Care has to be taken with such press reports, as at least one other man was operating as “Charles Henry Du Val” during the lifetime of Charley Du Val, and indeed beyond. As early as 1860 there is a report in The Era of a man of that name unsuccessfully seeking a licence from magistrates for theatrical performances in the Alhambra Circus in Birmingham in competition with the Theatre Royal (12 August 1860). He can not have been Charley Du Val, who was then only 14 years old. On 18 January 1862 the Preston Guardian carried a report that a “Mr C.H. Duval” was granted an extension to his licence of the Theatre Royal in Preston. Four days later the same newspaper ran a report of a fatality following an advertising procession by Mr Duval through the town. In 1863 a Mr Charles Henry Duval was fined for unlawfully performing a play in a Bradford pavilion (The Era 28 June 1863). During the 1870s a proprietor of that same name had a company of travelling actors performing plays in theatres in Birkenhead, Liverpool, Blackburn, and elsewhere. A "Blackburn, theatre lessee" with the alias "Charles H. Duval" was listed among “English Bankrupts” under the heading “Liquidations by Arrangement” in the Glasgow Herald on 23 June 1880.

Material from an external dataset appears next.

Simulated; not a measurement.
{"material": "amorphous SiO₂/largely crystalline HfO₂ with an oxide layer of 75% Pm and 25% Lu", "family": "dipole layers between amorphous silica and largely crystalline hafnia", "design": {"dopant": "Pm", "codopant": "Lu", "share": 25}, "added_cations_1e14_per_cm2": {"Lu": 1.81, "Pm": 5.44}, "method": "Learned potentials made this structure. NEP89 quenched the two films, and PET-MAD relaxed them, and then, with every mass set to 25 u, melted the middle of the stack at 5000 K, held it at 3200 K for 4.5 ps, cooled it to 1400 K in 9 ps and then to 100 K, and relaxed it. r²SCAN in our DFT code at 500 eV (PAW, Γ point, dipole correction) then relaxed it for up to 12 steps, towards 0.12 eV/Å. Atoms tagged 0 stayed where the potentials put them, and those tagged 2 moved as one body. The undoped stacks' and crystalline oxides' values were calculated beforehand in our DFT code, with the same PAW files. A threshold shift is the vacuum step of a blank, which is the same stack with a layer of HfO₂, less this stack's. The learned potential is poor for open 4f shells, so it melted La in place of Pm, and only the DFT relaxation tells the two apart. There Pm is trivalent, with its 4f electrons held in the core, so their levels are left out of the gap.", "check_against_measurements": "This method missed its check: for six elements, differences between mean shifts were 0.32 V off, where 0.25 was allowed and predicting no change gives 0.44. That supports a large change's direction, and not its size. The other quantities are unchecked. No measured shift was compared for Lu. No measured shift was compared for Pm.", "limits": "There is no silicon channel, gate metal or fixed charge, and the layer was put at the interface by hand. The potentials have no explicit long-range electrostatics. PET-MAD's energies favour large dipoles more than r²SCAN's do, so it probably exaggerates differences between layers. The slab's free faces can set its gap. The melt's height is fixed by an assumed volume for each oxide, which the added thickness mostly repeats.", "note": "This is one small glass. Its step scatters from glass to glass by 0.6 to 1.2 V, depending on the layer, so only the mean of many is a prediction. A state's shares are as our DFT code divides it among the atoms, and another division would give other shares.", "caution": "Some of these results are doubtful; see the notes after them.", "zero_of_the_shifts": "The blank only adds HfO₂ to HfO₂, which should shift nothing, yet its vacuum step lies 0.26 ± 0.05 V from that of the stack with no layer, for an unknown cause. So the zero of these shifts is unsure by about that much, and those from the blank were mostly more negative than the measured ones.", "threshold_shift_of_all_cells_V": {"mean": -0.465, "standard_error": 0.071, "cells": 128, "mean_from_the_stack_with_no_layer": -0.201}, "r2SCAN": {"vacuum_step_hafnia_less_silica_eV": -0.093, "slab_gap_eV": 4.149, "highest_filled_state_shares": {"O": 0.95, "Si": 0.0, "Hf": 0.05, "Pm": 0.0, "Lu": 0.0}, "lowest_empty_state_shares": {"O": 0.68, "Si": 0.17, "Hf": 0.04, "Pm": 0.09, "Lu": 0.03}, "threshold_shift_V": -0.858, "largest_force_left_eV_per_angstrom": 0.084, "dopants": {"Lu": {"effective_coordination_number": 4.89, "oxygen_bond_angstrom": 2.176, "share_of_its_oxygens_on_Si": 0.5, "share_of_its_oxygens_on_Hf": 0.4}, "Pm": {"effective_coordination_number": 5.17, "oxygen_bond_angstrom": 2.357, "share_of_its_oxygens_on_Si": 0.31, "share_of_its_oxygens_on_Hf": 0.77}}, "Si_O_Si_bridges": 43, "oxygens_on_one_Si": 10, "O_O_bonds": 0}, "structure_from_the_learned_potentials": {"cell_angstrom": [10.5, 10.5, 29.0], "elements": "O O O O Si O O Si O O O Si O O Si O O Si O O O O O O O O O O Si O Si O Si O O Si O Si O O O O Si O Si O O Si O O Si Si Si O O Si O O O O O Si Si O Si Si O Si Si Si O O O O O O O O O O Hf Hf Hf Hf Hf O Hf O O Hf Hf O O O O O O O O Hf O O O Hf Hf O Hf O O Hf Hf O Hf O O Hf O O O O O O Hf O O Hf Hf Hf O O Hf Hf Hf O Hf O O O O O O O O O O Pm O O Pm Pm O O O O O Lu O O O Pm O Lu Pm Pm", "tags": "01000010101100001000110010110110011101110110101010101000111111100011011021212121222121112212122222112212122111122221211112211211211122221111122111111111111111111111", "positions_angstrom": [[1.927, 1.31, 7.571], [6.008, 6.646, 11.505], [3.949, 4.829, 5.799], [0.362, 1.265, 5.45], [1.901, 1.433, 5.938], [4.692, 8.739, 5.315], [0.35, 4.907, 13.974], [2.369, 4.428, 5.929], [4.77, 4.739, 12.928], [0.579, 6.617, 7.373], [0.911, 9.637, 12.019], [0.926, 6.435, 13.787], [9.398, 4.539, 7.15], [5.057, 4.369, 8.0], [8.849, 8.543, 5.995], [2.846, 0.21, 5.423], [1.243, 3.95, 11.741], [0.757, 1.27, 8.687], [10.086, 7.746, 5.274], [2.122, 8.178, 5.794], [9.31, 3.26, 11.29], [10.123, 8.445, 10.048], [7.41, 8.107, 5.362], [7.438, 3.297, 8.376], [5.546, 3.854, 10.471], [5.612, 6.641, 6.609], [5.148, 7.844, 9.4], [3.25, 0.29, 11.664], [5.364, 5.053, 6.569], [9.096, 8.843, 12.572], [5.558, 3.619, 12.098], [6.166, 9.104, 7.433], [8.04, 3.655, 6.899], [4.888, 2.167, 12.244], [0.077, 5.02, 9.52], [8.748, 8.638, 9.17], [9.86, 1.13, 7.882], [1.153, 3.594, 13.357], [2.723, 8.49, 10.517], [0.677, 2.582, 9.576], [2.357, 2.89, 5.376], [7.988, 10.052, 9.555], [6.41, 6.947, 9.997], [6.804, 4.389, 6.088], [0.161, 3.737, 10.544], [1.598, 4.3, 7.385], [4.562, 8.027, 13.3], [5.981, 8.136, 6.126], [7.314, 1.68, 10.721], [1.528, 5.65, 5.175], [6.717, 0.232, 10.353], [9.491, 1.085, 6.295], [6.246, 4.179, 9.07], [8.904, 10.156, 5.844], [3.611, 9.394, 7.621], [0.962, 7.053, 5.856], [7.101, 3.524, 12.588], [0.565, 7.006, 12.238], [7.804, 7.695, 10.053], [1.299, 0.141, 9.708], [6.848, 5.669, 9.14], [8.105, 2.394, 11.98], [4.643, 0.601, 12.451], [8.875, 8.168, 7.569], [4.966, 9.235, 8.512], [0.256, 5.11, 7.888], [5.986, 10.254, 11.805], [10.344, 8.382, 11.68], [3.306, 9.262, 6.022], [2.127, 9.902, 10.891], [5.394, 0.05, 9.382], [8.444, 2.309, 6.075], [2.471, 6.583, 23.763], [1.661, 10.246, 14.919], [2.467, 1.334, 23.766], [1.103, 2.771, 17.335], [5.968, 9.023, 23.822], [3.967, 0.509, 17.761], [4.216, 1.373, 21.812], [4.293, 4.973, 18.347], [9.469, 5.212, 22.292], [4.219, 2.626, 23.396], [0.72, 7.875, 23.394], [0.575, 6.756, 19.624], [7.718, 7.876, 23.393], [10.394, 7.794, 17.783], [0.591, 8.95, 16.207], [0.51, 2.21, 13.858], [7.718, 1.376, 21.811], [0.719, 2.625, 23.394], [3.187, 9.213, 18.431], [2.469, 9.024, 23.825], [5.851, 8.956, 15.722], [0.72, 4.097, 22.006], [0.715, 1.374, 21.81], [2.469, 3.774, 23.823], [9.468, 6.58, 23.764], [7.716, 6.625, 21.809], [6.001, 5.773, 20.228], [3.879, 4.873, 14.884], [5.967, 6.582, 23.764], [9.469, 3.771, 23.817], [7.728, 7.037, 15.205], [2.471, 10.462, 22.297], [9.22, 9.283, 18.637], [5.968, 1.333, 23.766], [5.969, 5.212, 22.293], [9.297, 0.186, 20.149], [9.406, 5.396, 20.128], [7.825, 6.52, 19.698], [4.314, 1.4, 19.588], [7.718, 9.348, 22.006], [5.969, 10.462, 22.296], [9.469, 9.02, 23.817], [5.969, 3.774, 23.82], [7.634, 1.468, 19.599], [4.217, 6.623, 21.807], [9.42, 7.948, 20.123], [7.588, 8.025, 18.3], [4.514, 0.382, 14.048], [2.86, 2.74, 19.371], [4.218, 4.096, 22.006], [4.218, 7.874, 23.394], [4.747, 7.953, 18.49], [9.09, 2.728, 19.015], [7.719, 2.626, 23.394], [6.541, 7.289, 16.679], [5.9, 3.996, 17.319], [4.219, 9.346, 22.007], [2.512, 4.798, 16.256], [2.331, 4.304, 18.172], [4.136, 6.456, 19.7], [9.47, 10.462, 22.294], [0.723, 9.348, 22.007], [2.469, 5.211, 22.293], [7.718, 4.098, 22.005], [5.972, 0.298, 20.198], [5.951, 2.611, 18.885], [7.851, 0.278, 17.969], [2.734, 0.05, 20.063], [0.531, 10.217, 17.931], [9.469, 1.33, 23.766], [0.718, 6.623, 21.809], [2.386, 5.367, 20.13], [0.39, 7.494, 14.838], [6.938, 7.963, 13.341], [8.464, 1.315, 13.111], [2.343, 7.796, 19.586], [0.734, 1.552, 19.392], [7.25, 0.722, 15.849], [2.657, 3.437, 13.931], [2.558, 6.292, 13.831], [5.335, 5.779, 16.003], [0.642, 5.328, 18.223], [4.651, 3.192, 15.915], [3.826, 9.066, 14.916], [7.456, 2.928, 16.487], [7.361, 5.442, 17.866], [2.586, 8.548, 16.66], [9.425, 4.113, 17.235], [9.386, 10.068, 15.515], [10.238, 0.223, 13.662], [2.545, 1.824, 15.685], [3.63, 6.753, 11.698]]}, "structure_after_r2SCAN": {"cell_angstrom": [10.5, 10.5, 29.0], "elements": "O O O O Si O O Si O O O Si O O Si O O Si O O O O O O O O O O Si O Si O Si O O Si O Si O O O O Si O Si O O Si O O Si Si Si O O Si O O O O O Si Si O Si Si O Si Si Si O O O O O O O O O O Hf Hf Hf Hf Hf O Hf O O Hf Hf O O O O O O O O Hf O O O Hf Hf O Hf O O Hf Hf O Hf O O Hf O O O O O O Hf O O Hf Hf Hf O O Hf Hf Hf O Hf O O O O O O O O O O Pm O O Pm Pm O O O O O Lu O O O Pm O Lu Pm Pm", "tags": "01000010101100001000110010110110011101110110101010101000111111100011011021212121222121112212122222112212122111122221211112211211211122221111122111111111111111111111", "positions_angstrom": [[1.927, 1.31, 7.571], [5.997, 6.62, 11.451], [3.949, 4.829, 5.799], [0.362, 1.265, 5.45], [1.901, 1.433, 5.938], [4.692, 8.739, 5.315], [0.132, 4.992, 13.908], [2.369, 4.428, 5.929], [4.516, 4.765, 12.736], [0.579, 6.617, 7.373], [0.863, 9.56, 11.947], [0.736, 6.484, 13.548], [9.398, 4.539, 7.15], [5.057, 4.369, 8.0], [8.849, 8.543, 5.995], [2.846, 0.21, 5.423], [1.115, 3.984, 11.716], [0.757, 1.27, 8.687], [10.086, 7.746, 5.274], [2.122, 8.178, 5.794], [9.16, 3.328, 11.257], [10.073, 8.528, 9.931], [7.41, 8.107, 5.362], [7.438, 3.297, 8.376], [5.52, 3.943, 10.41], [5.612, 6.641, 6.609], [5.124, 7.831, 9.374], [3.212, 0.192, 11.651], [5.364, 5.053, 6.569], [8.941, 9.04, 12.364], [5.397, 3.662, 12.005], [6.166, 9.104, 7.433], [8.04, 3.655, 6.899], [4.727, 2.199, 12.018], [0.018, 5.022, 9.496], [8.686, 8.709, 9.123], [9.86, 1.13, 7.882], [0.933, 3.663, 13.327], [2.666, 8.433, 10.401], [0.58, 2.57, 9.588], [2.357, 2.89, 5.376], [7.937, 10.134, 9.476], [6.403, 6.948, 9.954], [6.804, 4.389, 6.088], [0.047, 3.747, 10.529], [1.598, 4.3, 7.385], [4.458, 8.135, 13.094], [5.981, 8.136, 6.126], [7.222, 1.76, 10.657], [1.528, 5.65, 5.175], [6.677, 0.3, 10.293], [9.491, 1.085, 6.295], [6.269, 4.212, 9.045], [8.904, 10.156, 5.844], [3.611, 9.394, 7.621], [0.962, 7.053, 5.856], [6.913, 3.556, 12.578], [0.183, 6.96, 12.046], [7.736, 7.792, 10.04], [1.304, 0.15, 9.697], [6.891, 5.703, 9.074], [7.954, 2.47, 11.957], [4.595, 0.648, 12.359], [8.875, 8.168, 7.569], [4.966, 9.235, 8.512], [0.256, 5.11, 7.888], [5.963, 10.305, 11.748], [10.193, 8.43, 11.564], [3.306, 9.262, 6.022], [2.093, 9.827, 10.847], [5.352, 0.079, 9.342], [8.444, 2.309, 6.075], [2.24, 6.774, 23.345], [1.589, 10.383, 14.633], [2.236, 1.525, 23.348], [0.928, 2.98, 16.882], [5.738, 9.214, 23.404], [3.726, 0.717, 17.376], [3.985, 1.564, 21.394], [4.109, 5.118, 17.993], [9.238, 5.403, 21.874], [3.988, 2.818, 22.978], [0.489, 8.066, 22.976], [0.356, 6.897, 19.224], [7.487, 8.067, 22.976], [10.295, 7.962, 17.449], [0.56, 9.061, 15.933], [0.204, 2.308, 13.728], [7.487, 1.567, 21.393], [0.488, 2.816, 22.977], [3.059, 9.388, 18.193], [2.238, 9.215, 23.408], [5.966, 8.995, 15.278], [0.489, 4.288, 21.588], [0.484, 1.566, 21.392], [2.238, 3.966, 23.406], [9.236, 6.771, 23.346], [7.485, 6.816, 21.391], [5.811, 5.919, 19.804], [3.628, 4.998, 14.704], [5.736, 6.773, 23.346], [9.238, 3.962, 23.399], [7.749, 6.984, 14.698], [2.24, 10.653, 21.879], [9.05, 9.459, 18.228], [5.738, 1.524, 23.348], [5.738, 5.403, 21.875], [9.106, 0.359, 19.735], [9.174, 5.573, 19.758], [7.63, 6.692, 19.298], [4.087, 1.652, 19.221], [7.487, 9.54, 21.588], [5.738, 10.653, 21.878], [9.238, 9.211, 23.399], [5.738, 3.965, 23.403], [7.423, 1.593, 19.201], [3.986, 6.814, 21.389], [9.201, 8.127, 19.717], [7.493, 8.131, 17.808], [4.574, 0.53, 13.97], [2.581, 2.909, 18.948], [3.988, 4.288, 21.588], [3.987, 8.065, 22.976], [4.618, 8.185, 18.282], [8.934, 2.812, 18.579], [7.488, 2.818, 22.976], [6.624, 7.251, 16.19], [5.734, 4.118, 17.003], [3.988, 9.538, 21.589], [2.306, 5.479, 16.004], [2.1, 4.536, 17.754], [3.948, 6.61, 19.303], [9.239, 10.653, 21.876], [0.492, 9.539, 21.589], [2.238, 5.402, 21.876], [7.487, 4.289, 21.587], [5.724, 0.472, 19.776], [5.761, 2.807, 18.589], [7.629, 0.395, 17.589], [2.502, 0.27, 19.689], [0.394, 10.431, 17.572], [9.238, 1.521, 23.349], [0.487, 6.814, 21.391], [2.142, 5.544, 19.688], [0.342, 7.644, 14.551], [6.854, 8.119, 13.051], [8.248, 1.362, 13.086], [2.124, 7.957, 19.198], [0.526, 1.711, 19.002], [7.188, 0.766, 15.432], [2.402, 3.48, 13.965], [2.349, 6.286, 13.4], [5.257, 5.848, 15.633], [0.316, 5.415, 17.853], [4.233, 3.363, 15.833], [3.841, 9.18, 14.74], [7.197, 2.99, 16.097], [7.285, 5.526, 17.446], [2.527, 8.701, 16.399], [9.249, 4.104, 16.825], [9.266, 10.131, 15.279], [10.143, 0.288, 13.478], [2.418, 1.807, 15.595], [3.652, 6.795, 11.585]]}, "notes_on_the_results": {"known_limit": "Where our DFT code holds a lanthanide's 4f shell in the core, it uses pslibrary's PAW files with an added f projector. That projector was set by agreement with VASP, so a repeat in VASP isn't wholly independent. "}, "run_times": ["melt and quench of 2 cells with the learned potential PET-MAD, 64 runs (164 atoms): 3,929 to 6,379 s each on 4 vCPUs (AMD EPYC).", "r²SCAN relaxation in our DFT code, 128 runs (164 atoms): 197 to 1,053 s each on 16 vCPUs (AMD EPYC, Intel Xeon).", "HSE06 single point in our DFT code, 4 runs (164 atoms): 778 to 956 s each on 16 vCPUs (AMD EPYC, Intel Xeon)."]}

(2) Charles Henry Du Val regarded his Manchester birth as a blip of fortune, and always felt himself at heart to be thoroughly Irish.
(3) For a collection of the press reports of the show see Charles Henry Du Val Press Cuttings.
(4) At Kilkee for the parish house in 1870 (Freeman's Journal and Daily Commercial Advertiser 12 September 1870); Bandon for the Coal Fund in 1872 (Freeman's Journal 4 December 1872); Liverpool for Captain Webb in 1875 (Liverpool Mercury 18 September 1875); and London in 1888 for the fund established on the destruction of Islington Grand Theatre (The Era 28 January 1888).
(5) Freeman's Journal and Daily Commercial Advertiser Dublin Monday 26 August 1878.
(6) Charles Henry Du Val was a gifted writer, and already had in mind to make his living with his pen should his health not permit him to continue performing on the stage.